Consider the following Python implementations of Heron's formula:
import math
def heron1(a, b, c):
"""
Simplisitic implementation of Heron's formula for the area of a triangle
"""
s = (a + b + c) / 2
return math.sqrt(s*(s-a)*(s-b)*(s-c))
def heron2(a, b, c):
"""
Numerically stable implementation of Heron's formula for the area of a
triangle -- better for long, thin triangles.
"""
# Order the side lengths so that a >= b >= c
a, b, c = sorted((a, b, c), reverse=True)
return math.sqrt((a+(b+c)) * (c-(a-b)) * (c+(a-b)) * (a + (b-c)))/4
For the suggested triangle, the second of these functions clearly works better, and gives the area, $5 \times 10^{-14}$, correct to machine precision whereas the simplistic implementation is out by about 0.08%.

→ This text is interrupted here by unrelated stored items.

{"compound": "MgIn₅Ga", "space_group": "P4/mmm, No. 123", "method": "r2SCAN", "Bader partial charge averaged over Mg sites [e]": 1.43, "Bader partial charge averaged over In sites [e]": -0.24, "Bader partial charge averaged over Ga sites [e]": -0.21}
{"compound": "Mn(HSO₄)₂·H₂O", "space_group": "P2₁/c, No. 14", "method": "r2SCAN+U+rVV10", "Bader partial charge averaged over Mn sites [e]": 1.66, "Bader partial charge averaged over H sites [e]": 0.65, "Bader partial charge averaged over S sites [e]": 4.07, "Bader partial charge averaged over O sites [e]": -1.38}
{"compound": "Hf₅CN₄", "space_group": "R-3m, No. 166", "method": "r2SCAN", "Bader partial charge averaged over Hf sites [e]": 2.05, "Bader partial charge averaged over C sites [e]": -2.23, "Bader partial charge averaged over N sites [e]": -2.00}
{"compound": "Mg₄Pt₂AlGe", "space_group": "P-6m2, No. 187", "method": "r2SCAN", "Bader partial charge averaged over Mg sites [e]": 1.55, "Bader partial charge averaged over Pt sites [e]": -3.70, "Bader partial charge averaged over Al sites [e]": 1.51, "Bader partial charge averaged over Ge sites [e]": -0.32}
{"compound": "Na₂SrAl₄Si₄O₁₆", "space_group": "Iba2, No. 45", "method": "r2SCAN", "Bader partial charge averaged over Na sites [e]": 0.89, "Bader partial charge averaged over Sr sites [e]": 1.71, "Bader partial charge averaged over Al sites [e]": 2.58, "Bader partial charge averaged over Si sites [e]": 3.33, "Bader partial charge averaged over O sites [e]": -1.70}
{"compound": "RbBa(CO₃)F", "space_group": "P-6m2, No. 187", "method": "r2SCAN", "Bader partial charge averaged over Rb sites [e]": 0.91, "Bader partial charge averaged over Ba sites [e]": 1.66, "Bader partial charge averaged over C sites [e]": 2.31, "Bader partial charge averaged over O sites [e]": -1.34, "Bader partial charge averaged over F sites [e]": -0.86}
{"compound": "Ti₂Ge", "space_group": "I4/mmm, No. 139", "method": "r2SCAN", "Bader partial charge averaged over Ti sites [e]": 0.95, "Bader partial charge averaged over Ge sites [e]": -1.91}
{"compound": "YMn₂AsN", "space_group": "Cmcm, No. 63", "method": "r2SCAN", "Bader partial charge averaged over Y sites [e]": 1.86, "Bader partial charge averaged over Mn sites [e]": 0.68, "Bader partial charge averaged over As sites [e]": -1.44, "Bader partial charge averaged over N sites [e]": -1.78}
{"compound": "TiPd₁₄In", "space_group": "P4/mmm, No. 123", "method": "r2SCAN", "Bader partial charge averaged over Ti sites [e]": 1.62, "Bader partial charge averaged over Pd sites [e]": -0.18, "Bader partial charge averaged over In sites [e]": 0.89}
{"compound": "Li₂PtAl", "space_group": "F-43m, No. 216", "method": "r2SCAN", "Bader partial charge averaged over Li sites [e]": 0.84, "Bader partial charge averaged over Pt sites [e]": -3.15, "Bader partial charge averaged over Al sites [e]": 1.47}
{"compound": "Yb₂Fe₁₂P₇", "space_group": "P-6, No. 174", "method": "r2SCAN", "Bader partial charge averaged over Yb sites [e]": 1.42, "Bader partial charge averaged over Fe sites [e]": 0.43, "Bader partial charge averaged over P sites [e]": -1.15}
{"compound": "Sc₂HfGe₂", "space_group": "P4/mbm, No. 127", "method": "r2SCAN", "Bader partial charge averaged over Sc sites [e]": 1.48, "Bader partial charge averaged over Hf sites [e]": 0.68, "Bader partial charge averaged over Ge sites [e]": -1.82}
{"compound": "LiMn3(PO4)3", "space_group": "C2/c", "method": "r2SCAN+U", "Bader partial charge averaged over Li sites [e]": 0.93, "Bader partial charge averaged over Mn sites [e]": 1.83, "Bader partial charge averaged over P sites [e]": 3.88, "Bader partial charge averaged over O sites [e]": -1.50}
{"compound": "Y3Pt2Sn3", "space_group": "Cmcm", "method": "r2SCAN", "Bader partial charge averaged over Y sites [e]": 1.69, "Bader partial charge averaged over Pt sites [e]": -1.78, "Bader partial charge averaged over Sn sites [e]": -0.51}
{"compound": "C₁₆H₁₆CuN₂S₄", "space_group": "P2₁/c, No. 14", "method": "r2SCAN+rVV10", "Bader partial charge averaged over N sites [e]": -1.31, "Bader partial charge averaged over H sites [e]": 0.07, "Bader partial charge averaged over Cu sites [e]": 0.70, "Bader partial charge averaged over C sites [e]": 0.08, "Bader partial charge averaged over S sites [e]": -0.12}
{"compound": "Gd₃Ni₆Al₂", "space_group": "Im-3m, No. 229", "method": "r2SCAN", "Bader partial charge averaged over Gd sites [e]": 1.23, "Bader partial charge averaged over Ni sites [e]": -1.00, "Bader partial charge averaged over Al sites [e]": 1.16}
{"compound": "Bi₂InCrO₆", "space_group": "P2₁/c, No. 14", "method": "r2SCAN+U", "Bader partial charge averaged over Bi sites [e]": 1.94, "Bader partial charge averaged over In sites [e]": 1.95, "Bader partial charge averaged over Cr sites [e]": 1.88, "Bader partial charge averaged over O sites [e]": -1.28}
{"compound": "C₁₂H₁₉Cl₃N₂O", "space_group": "P1, No. 1", "method": "r2SCAN+rVV10", "Bader partial charge averaged over C sites [e]": 0.14, "Bader partial charge averaged over H sites [e]": 0.16, "Bader partial charge averaged over O sites [e]": -1.17, "Bader partial charge averaged over N sites [e]": -1.18, "Bader partial charge averaged over Cl sites [e]": -0.42}
{"compound": "V2Te3", "space_group": "C2/m", "method": "r2SCAN+rVV10", "Bader partial charge averaged over V sites [e]": 1.10, "Bader partial charge averaged over Te sites [e]": -0.73}
{"compound": "Nb₆Mo₃Rh", "space_group": "P2₁/m, No. 11", "method": "r2SCAN", "Bader partial charge averaged over Nb sites [e]": 0.53, "Bader partial charge averaged over Mo sites [e]": -0.60, "Bader partial charge averaged over Rh sites [e]": -1.37}
{"compound": "TaNb₂Rh", "space_group": "Ama2, No. 40", "method": "r2SCAN", "Bader partial charge averaged over Ta sites [e]": 0.55, "Bader partial charge averaged over Nb sites [e]": 0.63, "Bader partial charge averaged over Rh sites [e]": -1.82}
{"compound": "Na₂PH", "space_group": "Cmcm, No. 63", "method": "r2SCAN", "Bader partial charge averaged over Na sites [e]": 0.82, "Bader partial charge averaged over P sites [e]": -1.01, "Bader partial charge averaged over H sites [e]": -0.63}
{"compound": "C₄H₁₂FeN₁₀S₄", "space_group": "P-1, No. 2", "method": "r2SCAN+rVV10", "Bader partial charge averaged over Fe sites [e]": 1.17, "Bader partial charge averaged over C sites [e]": 0.73, "Bader partial charge averaged over N sites [e]": -0.95, "Bader partial charge averaged over H sites [e]": 0.45, "Bader partial charge averaged over S sites [e]": 0.01}
{"compound": "Pu₂OBr₈", "space_group": "Immm, No. 71", "method": "r2SCAN+rVV10", "Bader partial charge averaged over Pu sites [e]": 2.16, "Bader partial charge averaged over O sites [e]": -1.01, "Bader partial charge averaged over Br sites [e]": -0.41}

In [x]: a, b, c = 1, 1, 1.e-13
In [x]: print('Simple: {}, Stable: {}, Exact: 5.e-14'
.format(heron1(a,b,c), heron2(a,b,c)))
Simple: 4.9960036108132044e-14, Stable: 5e-14, Exact: 5.e-14
The problem with the simplistic calculation is that the semiperimeter, $s$, is very close in value to the longer sides' lengths leading to loss of precision in the subtractions. The second implementation avoids this by not subtracting a small number from a very much larger one. Removing the parentheses breaks the algorithm since addition and subtraction are evaluated left-to-right.